T. W. WHITE, PROPRIETOR. FIVE DOLLARS PER ANNUM.
SKETCHES OF THE HISTORY
AND PRESENT CONDITION OF TRIPOLI, WITH SOME ACCOUNTS OF THE OTHER BARBARY STATES.
NO. X.—(Continued.)
The writer of these Sketches endeavors to give entire in each number, some distinct portion of the history of the Barbary States; this however is in some cases impracticable, either from want of time on his part, or from want of place in the sheets of the Messenger. The present number will contain merely the conclusion of the portion, commenced in the last, so that the next, may embrace the whole of the war between France and Algiers.

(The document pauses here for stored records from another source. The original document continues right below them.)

First-principles data

LiBaBi [P-6m2] / GGA-PBEsol / heat of formation: -0.82 eV atom⁻¹
TaWS2Se2 [P-6m2] / DFT-LDA / mean density of states in a window of roughly ±0.4 eV centred on EF: 0.375 states/eV per atom
ZrSi2 [Fddd], neutral N interstitial, 36 atoms per supercell / r²SCAN / mean density of states in a window of roughly ±0.4 eV centred on EF: 0.298 states/eV per atom
TiPtSi2 [Pmn21] / GGA-PBE / mean density of states in a window of roughly ±0.2 eV centred on EF: 0.374 states/eV per atom
ordered CdS0.2Se0.8 [R3m] / SevenNet-l3i5 (machine-learned potential) / volume: 29.2 Å³/atom
BC8 C, Ga substitutional, substituted fraction x = 1/32 / GGA-PBEsol / energy of substitution: 6.32 eV
InCu3O2(100) surface [P2], d_slab = 13.7 Å / GGA-PBE / mean NN distance: 1.935 Å / minimum atomic pair distance r_min: 1.830 Å
Mg2GeSiN4 [Pc], Ga at the Si position, substituted fraction x = 1/4 / GGA-PBE / unit cell dimension a: 5.153 Å / b-axis length: 6.601 Å / c-axis length: 5.489 Å / mean distance between the dopant and its 4 nearest neighbours: 1.949 Å / relative change in volume per atom: 2.096 %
DFT results

Q: What does r2SCAN-D4/SMD//B3LYP-D4 give for Si–N bond cleavage in Si(OH)3-NHCH3 (a cluster model of SiCN) by HF together with H3O⁺ in aqueous solution (explicit solvation by 3 extra waters, 1 molar etchant in preassociated form, associative channel) (remark: this method missed its lab check; the change with temperature is unreliable; ωB97M-V's Si-N barriers are far below those from measured etch rates)?
A: The log10 of the Eyring rate constant per bond (s⁻¹) at 80 °C and 1 M preassociated etchant is 7.5.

Calculations on Sr4Bi2O (I4mm) with optB88-vdW yield a volume of 32.4 Å³/atom.

Calculations on KRb3I4Br2Cl2 (No. 1) with DFT (PBEsol) yield a volume of 41.3 Å³/atom.

With DFT (PBEsol), we obtain for Pb6MgSe7 (No. 139) a volume of 27.5 Å³/atom.

With HSE06 hybrid DFT, we obtain for V3Co2Ir (No. 12) a volume of 12.0 Å³/atom.

With PET-MAD-S 1.6 (machine-learned potential), we obtain for Zr6PtIn (No. 200) a volume of 21.4 Å³/atom.

Calculations on K5AuI4 (No. 12) with PET-OMAD-S (machine-learned potential) yield a volume of 41.7 Å³/atom.

In the lab, Al2Se3 (Cc) shows a volume of 24.63 Å³/atom (diffraction). With PET-OMAD-S (machine-learned potential), we obtain for Al2Se3 (dialuminum triselenide) (No. 44) a volume of 24.5 Å³/atom.

Calculations on Li3NbSe2Te2 (Cmm2) with MACE-MPA-0 (machine-learned potential) yield a volume of 33.2 Å³/atom.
Task: estimate the DFT (PBEsol) result for AgCu2MnSe4 (No. 39).
Answer: net spin moment 0.27 Bohr magnetons per atom

Q: What does MS2 give for YbAu3B2 (No. 191)?
A: The density of states within about 0.2 eV of the Fermi energy is 0.409 states/eV per atom.

Q: What does r2SCAN meta-GGA give for C16H24F4CuN2 (C2) (remark: doubtful: it includes the strain energy of another functional's geometry)?
A: The formation energy is -0.40 eV/atom.

Q: What does DFT (PBEsol) give for BaPd2Al5 (No. 71)?
A: The density of states within about 0.2 eV of the Fermi energy is 0.334 states/eV per atom.

Q: What does SG4 give for VTa3C3Si (No. 160) (remark: doubtful: it includes the strain energy of another functional's geometry)?
A: The formation energy is -0.53 eV/atom.

Q: What does r²SCAN+SOC give for La2BiTe (Fddd)?
A: The mean atomic volume is 35.5 Å3/atom.

When unstrained MnAlGe (Cu2Sb type, P4/nmm) is measured, the ordered moment is 1.7 μB (for Mn, M(I) site).
Q: What does DFT-LDA give for Cu2Sb-type MnAlGe (biaxially strained by -2.25% in the (001) plane)?
A: The density of states within about 0.2 eV of the Fermi energy is 0.627 states/eV per atom, the spin polarisation in the vicinity of the Fermi level is -48.96 % and the largest on-site spin moment is 1.712 μB.

Q: What does HSE06 hybrid DFT give for Fe7InN2 (Fm-3m) (+1.5% biaxial strain in the (001) plane) (remark: doubtful)?
A: The strain energy per atom is 3.211 meV/atom and the mean in-plane stress (negative in compression) is 3.260 GPa.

Calculations on the reaction [C6H17N2Si]* + RuCpEt(CO)2 → [C6H17N2Si]Ru(C5H5)Et(CO)* + CO (RuCpEt(CO)2 = dicarbonyl(cyclopentadienyl)(ethyl)ruthenium) at a full inhibitor layer of bis(dimethylamino)dimethylsilane (bound by SiMe2(NMe2)2 → SiC6H17N2* + ½ H2; 1.9 per nm²) on bare ruthenium(0001) (1.57 nm² cell) with r²SCAN+rVV10 (remark: not checked against measurements) yield a final-state energy with products adsorbed, relative to reactants at infinite separation of 1.33 eV and a reaction energy to the fully separated products, referenced to the separated reactants of 1.37 eV. Calculations on the reaction Si-C + H2 → Si-H + H-C of one molecule with one Si-C bond in H-free a-SiO_xC_y with 9 at.% C (cell composition Si42C10O64) (at one 1.98 Å bond picked for a low transition state and for a low product, with the attacked Si bonded to 3 O and 1 C, and the leaving C to 4 Si at angles of 108°, 108° and 120° to the bond) with r²SCAN on r²SCAN+rVV10 geometries (remark: the same calculation in r2SCAN+rVV10 missed its lab check on reaction energies; the glass is a bond-switching model) yield an energy change on reaction, starting from the free gas and the gas-free glass (negative when favoured) of -1.23 eV. Calculations on the reaction Ti(CH3CH(CH3)O)3(NH3)* → Ti(CH3CH(CH3)O)3(NH2)* + H* on N/Ti-terminated TiN(100) with optB88-vdW//rev-vdW-DF2 (remark: this method puts whole depositions too far uphill) yield a ΔE of reaction with adsorbates at infinite separation of -0.83 eV. Calculations on Al(CH3)BrCl* → Al(CH3)Cl* + Br* on Al/Sc-terminated Al3Sc(111) with r²SCAN+rVV10//rev-vdW-DF2 (remark: this method puts whole depositions too far uphill) yield a ΔE of reaction with adsorbates at infinite separation of -0.22 eV. With r²SCAN+rVV10//rev-vdW-DF2, we obtain for CH3C* → CH2C* + H* on Al/Rh-terminated RhAl(110) (remark: not checked against measurements) a ΔE of reaction with adsorbates at infinite separation of -0.06 eV. With RPBE//rev-vdW-DF2, we obtain for the elementary step CH2CHCCH2* + * → CH2CCHCH* + H* on Ir(111) (remark: not checked against measurements) a ΔE of reaction with adsorbates at infinite separation of 0.13 eV. Calculations on OH* → H* + O* on Ru/Si-terminated CsCl-type RuSi(110) with optB88-vdW//rev-vdW-DF2 (remark: not checked against measurements) yield a ΔE of reaction with adsorbates at infinite separation of 0.07 eV. With rev-vdW-DF2, we obtain for loss of the cyclo-CCHCHCHCH ligand from Rh(cyclo-CCHCHCHCH)(C2H4)2* to the Rh(111) surface, leaving Rh(C2H4)2* (remark: this method puts whole depositions too far uphill) a ΔE of reaction with adsorbates at infinite separation of 0.53 eV.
Simulation summary

Crystal & Symmetry & System & Functional & Remark & Result \\
\hline
WTi3Mo2C6 & C2/m & (100) surface, 4.6 Å film & vdW-DF3-opt2 & - & D(E) averaged from about 0.2 eV below to about 0.2 eV above E$_{F}$ 0.611 states/eV per atom \\
Ca$_{3}$MgC$_{6}$ & Pm, no. 6 & - & HSE06 & - & VRH shear modulus G 18.49 GPa; Young's modulus (Voigt–Reuss–Hill average) 50.88 GPa; Voigt-Reuss-Hill Poisson ratio ν$_{VRH}$ 0.376; longitudinal sound velocity v$_{l}$ (polycrystalline) 6.401 km/s; polycrystalline transverse sound velocity 2.854 km/s; Debye characteristic temperature from elastic data 381.7 K \\
MgLaCu$_{2}$Si$_{2}$ & C2/m, no. 12 & neutral V$_\text{Mg}$ center, 24-atom supercell & r2SCAN & - & D(E) averaged from about 0.4 eV below to about 0.4 eV above E$_{F}$ 0.429 states/eV per atom \\
TaFePt$_{14}$ & P4/mmm, no. 123 & neutral O$_\text{i}$ center, 32-atom supercell & r2SCAN & - & D(E) averaged from about 0.4 eV below to about 0.4 eV above E$_{F}$ 0.890 states/eV per atom; spin polarization ratio near the Fermi energy -4.87 %; total magnetization of the cell 10.75 μ_B; highest spin magnetic moment among all atomic sites 3.590 μ_B \\
Cs2NiCl5 & I4mm & - & HSE06 & - & cell volume per atom 34.6 A^3/atom \\
LaBiO$_{2}$Se & P2$_{1}$/m, no. 11 & - & r2SCAN & - & ΔE$_{f}$ -2.20 eV per atom \\
PdNi$_{2}$Ge$_{2}$Si & P4mm, no. 99 & neutral V$_\text{Pd}$ center, 24-atom supercell & r2SCAN & - & average outward displacement of the defect's nearest neighbors -0.030 Å; displacement d$_{max}$ of the most displaced host atom 0.159 Å \\
Ca5Zn4Ge & P4/mmm & (110) surface, 7.6 Å film & HSEsol & - & calculated band gap E$_{g}$ 0.00 eV \\
Sr$_{2}$H$_{3}$B$_{5}$O$_{11}$ & C2, no. 5 & neutral B$_\text{i}$ center, 42-atom supercell & DSH & - & calculated highest occupied to lowest unoccupied eigenvalue gap 4.747 eV; total magnetization of the cell 1 μ_B; highest spin magnetic moment among all atomic sites 0.313 μ_B \\
AgCu$_{3}$Al$_{6}$ & P3m1, no. 156 & - & r2SCAN & - & D(E) averaged from about 0.4 eV below to about 0.4 eV above E$_{F}$ 0.241 states/eV per atom \\
InGaCrAlO$_{6}$ & R3, no. 146 & - & r2SCAN & - & Voigt-Reuss-Hill Poisson ratio ν$_{VRH}$ 0.284; longitudinal sound velocity v$_{l}$ (polycrystalline) 7.825 km/s; polycrystalline transverse sound velocity 4.294 km/s; Debye characteristic temperature from elastic data 661.5 K \\
La$_{3}$AgO$_{6}$ & P2/m, no. 10 & - & r²SCANh & doubtful & calculated maximum gap around the Fermi energy 2.246 eV \\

Computed values

With VASP (PBE), we obtain for a cubic (3C) SiC layer with a thickness of 11 µm and a doping density of 7 × 10¹⁵ cm⁻³ (remark: an upper limit) a log10 of the tunneling current at the breakdown voltage of -20 A/cm².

Simulation summary

Calculations on Ge_P in As2In4PSb in P-4m2 (substituted fraction x = 1/4) with DFT-HSE06 (remark: doubtful: it includes the strain energy of another functional's geometry) yield a substitution energy E_sub of 1.47 eV.

With BEEF-vdW, we obtain for O3PtSr in Cmcm a computed electronic band gap of 1.06 eV.

With DFT-r2SCAN, we obtain for Hf_Y in CsTe3YZn in Cmcm (substituted fraction x = 1/6) a substitution energy E_sub of 2.88 eV.

With r2SCAN+rVV10, we obtain for Co substituting for Zn (6-fold site) in Zn2TiO4 in P4322 (1 in 8) a total spin moment per cell of 3 μB and a largest single-site spin moment (m_max) of 2.616 μB.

Simulation summary

Q: What does HSE06@PBE give for cubic perovskite silver tantalate (at the lattice parameters of KTaO3)?
A: The calculated E_g^dir is 4.132 eV.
- Al₇Ru₈Ta₃ [Cmmm]: r2SCAN theoretical least direct gap 0.66 eV
- Hf5NbC6 [C2/m], (10-1) surface: r2SCAN surface energy 1.8 J/m²
- CaO₄Sb₂ [P4₂/mbc]: HSE06 volume 19 Å³ per atom
- alpha-Al₂O₃: r2SCAN shear modulus 165 GPa, Young's modulus 407 GPa [expt.: shear modulus = 162 GPa (isotropic average), Young's modulus = 370 GPa (ceramic, sintered)]
- Ca₂HfO₁₀PbSi₂ [P1̄]: r2SCAN net magnetic moment 0.0 μB per atom
- (022̄1) AgPt₇Y₆ surface [R3̄]: r2SCAN work function 3.4 eV
- Al₅Ga₂Li₄Ru₆ [I4/mmm]: r2SCAN+rVV10 density 6.07 g/cm³, energy above competing phases 32 meV/atom, cohesive energy 4.69 eV/atom, states at Fermi level 0.64 per eV per atom
- As₄HgMg [C2]: r2SCAN volume 25 Å³ per atom
- Sr2AlSbO6 [Fm-3m]: r2SCAN+rVV10 formation energy -2.9 eV per atom
- As₂BeO₈Ti [I4̄]: HSE06 formation energy -2.0 eV per atom
- Y6Si3N10 [R-3c]: HSE06 theoretical band gap 2.7 eV
- AsCrO₄ [Imma]: HSE06 theoretical least direct gap 4.50 eV, density 4.14 g/cm³, energy above competing phases -78 meV/atom
- Cd₃Hg [P6₃/mmc]: r2SCAN+rVV10 net magnetic moment 0.0 μB per atom
- GdTi16Ge15O48 [P1]: r2SCAN+U+rVV10 volume 13 Å³ per atom
- (211) B2 CuPd surface [Pm3̄m]: r2SCAN surface energy 1.8 J/m²
- AlB₃Be₆Ga₈N₂₄Si₆ [P1]: HSEsol volume 9 Å³ per atom
- InSbO2F4 [P21/c]: r2SCAN+rVV10 density 5.82 g/cm³, energy above competing phases 116 meV/atom, cohesive energy 4.04 eV/atom
- CaAl4 [I4/mmm], (110) surface: r2SCAN work function 3.9 eV
- (011̄2) Be₂N₂Zn surface [P3̄m1]: r2SCAN surface energy 1.4 J/m²
- As₂Mg₂Te₂Zn₃ [P4̄2₁m]: r2SCAN+rVV10 density 4.74 g/cm³, energy above competing phases 77 meV/atom, cohesive energy 2.71 eV/atom
- B₂Ir₅Y₂ [R3̄m]: r2SCAN formation energy -0.8 eV per atom
- AsPt₈Te₇ [R3m]: r2SCAN density 11.28 g/cm³, energy above competing phases 28 meV/atom, cohesive energy 4.37 eV/atom, states at Fermi level 0.43 per eV per atom
- CaN₂Sn [Pna2₁]: HSE06 theoretical least direct gap 2.49 eV, theoretical band gap with spin-orbit coupling 2.49 eV [expt.: CaN2Sn (R-3m): band gap = 2.3 eV (UV-vis diffuse reflectance)]
- SrSnTe2 [P-3m1]: r2SCAN net magnetic moment 0.0 μB per atom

SrAgP (strontium silver phosphide) (P63/mmc); r²SCAN+rVV10; net spin moment 0.00 μB per atom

Computed values

With PBE0, we obtain for B8N6PAs (Pmm2) (remark: doubtful: the step to a band edge, which was taken from another method's bands, may not hold here) a theoretical energy gap of 1.63 eV.

With PBEsol, we obtain for AlGaPAs (Pmc21) (at 2 GPa) (remark: without LO-TO splitting) a top zone-centre optical mode of 445 cm⁻¹.

Calculations on GaAlO3 (R32) (R32 configuration, 75% heteroatomic pairs) with SevenNet-0 (machine-learned potential) yield a volume of 9.4 Å³ per atom.

Calculations on SnZnTe2 (I4/mcm) with PET-OMAD-S (machine-learned potential) yield a volume of 25.7 Å³ per atom.

Calculations on an atomically thin sheet of MoO3 (molybdic anhydride) (under an in-plane biaxial strain of +2.4%) with PBEsol yield an E_strained − E_unstrained of 8.442 meV per atom and an average in-plane stress (tensile positive) of 3.407 N/m.

With PBE, we obtain for BaCo2Bi2O (P4/mmm) ((001) plane strained biaxially by -1.5%) a DOS near EF (about ±0.2 eV) of 1.090 states/eV per atom, a spin polarisation near the Fermi level of -31.90 %, a largest single-site spin moment (m_max) of 1.353 μB, an E_strained − E_unstrained of 3.260 meV per atom and an average in-plane normal stress (+ tensile, − compressive) of -1.433 GPa.

Calculations on gray elemental selenium with LDA (remark: doubtful: it relaxed to a cell whose proportions differ from the given one's by over 8%) yield a volume of 23.1 Å³ per atom. As measured, it has a volume of 27.26 Å³/atom (diffraction).

With PBE0@PBE, we obtain for HgZnS2 (Cm) (+1.5% biaxial strain in the (010) plane) a theoretical min. direct gap of 1.984 eV.

With r2SCAN+rVV10, we obtain for Fe3GaO6 (R3) a largest single-site spin moment (m_max) of 4.033 μB.

Calculations on Pb2CaI6 (P3m1) with rev-vdW-DF2 yield an electron band mass of 0.34 m_e.

Calculations on ordered Ga0.5Al0.5P (R3m) with PBE (remark: doubtful: it includes the strain energy of another functional's geometry) yield a ΔHf of -0.33 eV atom⁻¹.

Calculations on anatase (titanium(IV) oxide) (input structure in space group C2/c) with PBEsol yield a volume of 11.3 Å³ per atom. Experimentally, TiO2 (I41/amd) has a volume of 11.36 Å³/atom (diffraction).

With PBEsol, we obtain for CaZnO2 (R-3m) (R3m configuration, 50% heteroatomic pairs) a total energy minus that of the R-3m configuration in which 25% of pairs are unlike of -12.09 meV per atom.

With LAK, we obtain for BaAg2GeS4 (I-42m) a hole effective mass (harmonic mean over directions) of 0.621 m_e.

With PBEsol, we obtain for ordered Sn0.5Ge2.5V2 (Imm2) a volume of 17.1 Å³ per atom.

Calculations on NiO (nickelous oxide) (P4/nmm) with vdW-DF-C09 yield a volume of 9.6 Å³ per atom. In experiments on NiO (Fm-3m), the volume is 9.08 Å³/atom (diffraction).

With PET-OMat-S (machine-learned potential), we obtain for MoCrSb4 (P2/m) (-1.5% biaxial strain in (001), no Poisson relaxation) an E_strained − E_unstrained of 5.495 meV per atom and an average in-plane normal stress (+ tensile, − compressive) of -2.659 GPa.

Calculations on alpha-caesium lead triiodide (under 1 GPa pressure) with GW (G0W0 from PBE) yield a theoretical min. direct gap of 1.828 eV.

With SevenNet-0 (machine-learned potential), we obtain for ordered W0.5Mo0.5 (Cmme) ((001) plane strained biaxially by +0.75%) a volume of 16.2 Å³ per atom.

Calculations on AuCu2AsSe3S (Cm) with PET-OMAD-S (machine-learned potential) yield a volume of 21.4 Å³ per atom.

With SevenNet-l3i5 (machine-learned potential), we obtain for ordered Hg0.8Mg0.2Se0.2Te0.8 (I-4) a volume of 35.3 Å³ per atom.

Calculations on Sr4AlTaO8 (C2/m) with r2SCAN yield a volume of 13.7 Å³ per atom.

Calculations on ScInAl2O6 (P-3m1) (+1% uniaxial deformation along [11-20]) with SevenNet-0 (machine-learned potential) yield a volume of 11.0 Å³ per atom.

With r2SCAN, we obtain for Ba2SrTi3O9 (Cmmm) (at 20 GPa) an electron band mass of 0.57 m_e.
{"formula": "Al6Ge", "sg": "No. 21", "xc": "r²SCAN", "average volume per atom [Å^3/atom]": 17.1}
{"formula": "Ba3SrCu2Se4", "sg": "P6322", "xc": "r²SCAN", "average volume per atom [Å^3/atom]": 29.2}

Computed values

formula, symmetry, system, method, result, observed
Zn2SeTe, P-4m2, "Cd substituting for Zn, 1 in 16", HSE06@PBE, computed widest gap near the Fermi level 1.791 eV; computed gap between filled and empty levels 1.791 eV, "undoped ZnSe0.5Te0.5 (alloy, F-43m): band gap 2.12 eV"
Ga3AlAs4, Amm2, "Ge substituting for As (next to 4 Ga), 12.5% Ge", PBE+D3(BJ), computed widest gap near the Fermi level 0.538 eV; computed gap between filled and empty levels 0.000 eV, "Ga0.75Al0.25As (alloy, F-43m): band gap 1.81 eV (film, 300 K, direct, reflectivity)"
fluorite CdF2, Fm-3m, "neutral F vacancy, 24-atom cell", DFT-PBE, computed widest gap near the Fermi level 2.547 eV; computed gap between filled and empty levels 0.000 eV, "undoped CdF2 (cubic fluorite, Fm-3m): band gap 8.0 eV"
W2SSe3, C2/m, "Cl atom occupying a Se lattice site (site 2 of 3), with 16.7% chlorine", r²SCAN+rVV10, computed widest gap near the Fermi level 0.332 eV; computed gap between filled and empty levels 0.000 eV, -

In a country where the establishment of innocence or guilt depends much less on the weight and character of evidence, than on the interests or influence of those possessing power, and where punishment is entirely disproportioned to offence, no unfavorable inference could be fairly drawn from the flight of the accused. The D'Ghies family had been uniformly the friends of the Americans, and Hassuna although suspected of too much devotion to the interests of France, upon the whole bore a fair character, and was on terms of social intimacy with the family of Mr. Coxe. The charge against him was of a strange nature, and one not likely to be substantiated; he protested that he was innocent of all improper conduct with regard to the unfortunate traveller, that the British Consul was anxious to procure his destruction from motives of personal enmity, and that his only desire was to go to England where he could easily clear himself from all imputations. Nor could any feelings of peculiar delicacy towards the British Consul be expected to influence Mr. Coxe on this occasion. The efforts made by Warrington in 1818 to rescue Morat Rais, after the attack on the American Consul, have been already noticed; he had also in 1828 endeavored, though ineffectually, to protect Dr. Sherry an Englishman who had circulated a story that the frigate Philadelphia was burnt by Maltese hired for the purpose by the Americans; and he had on various other occasions advanced pretensions to superiority over the Consul of the United States, which were unfounded and insulting.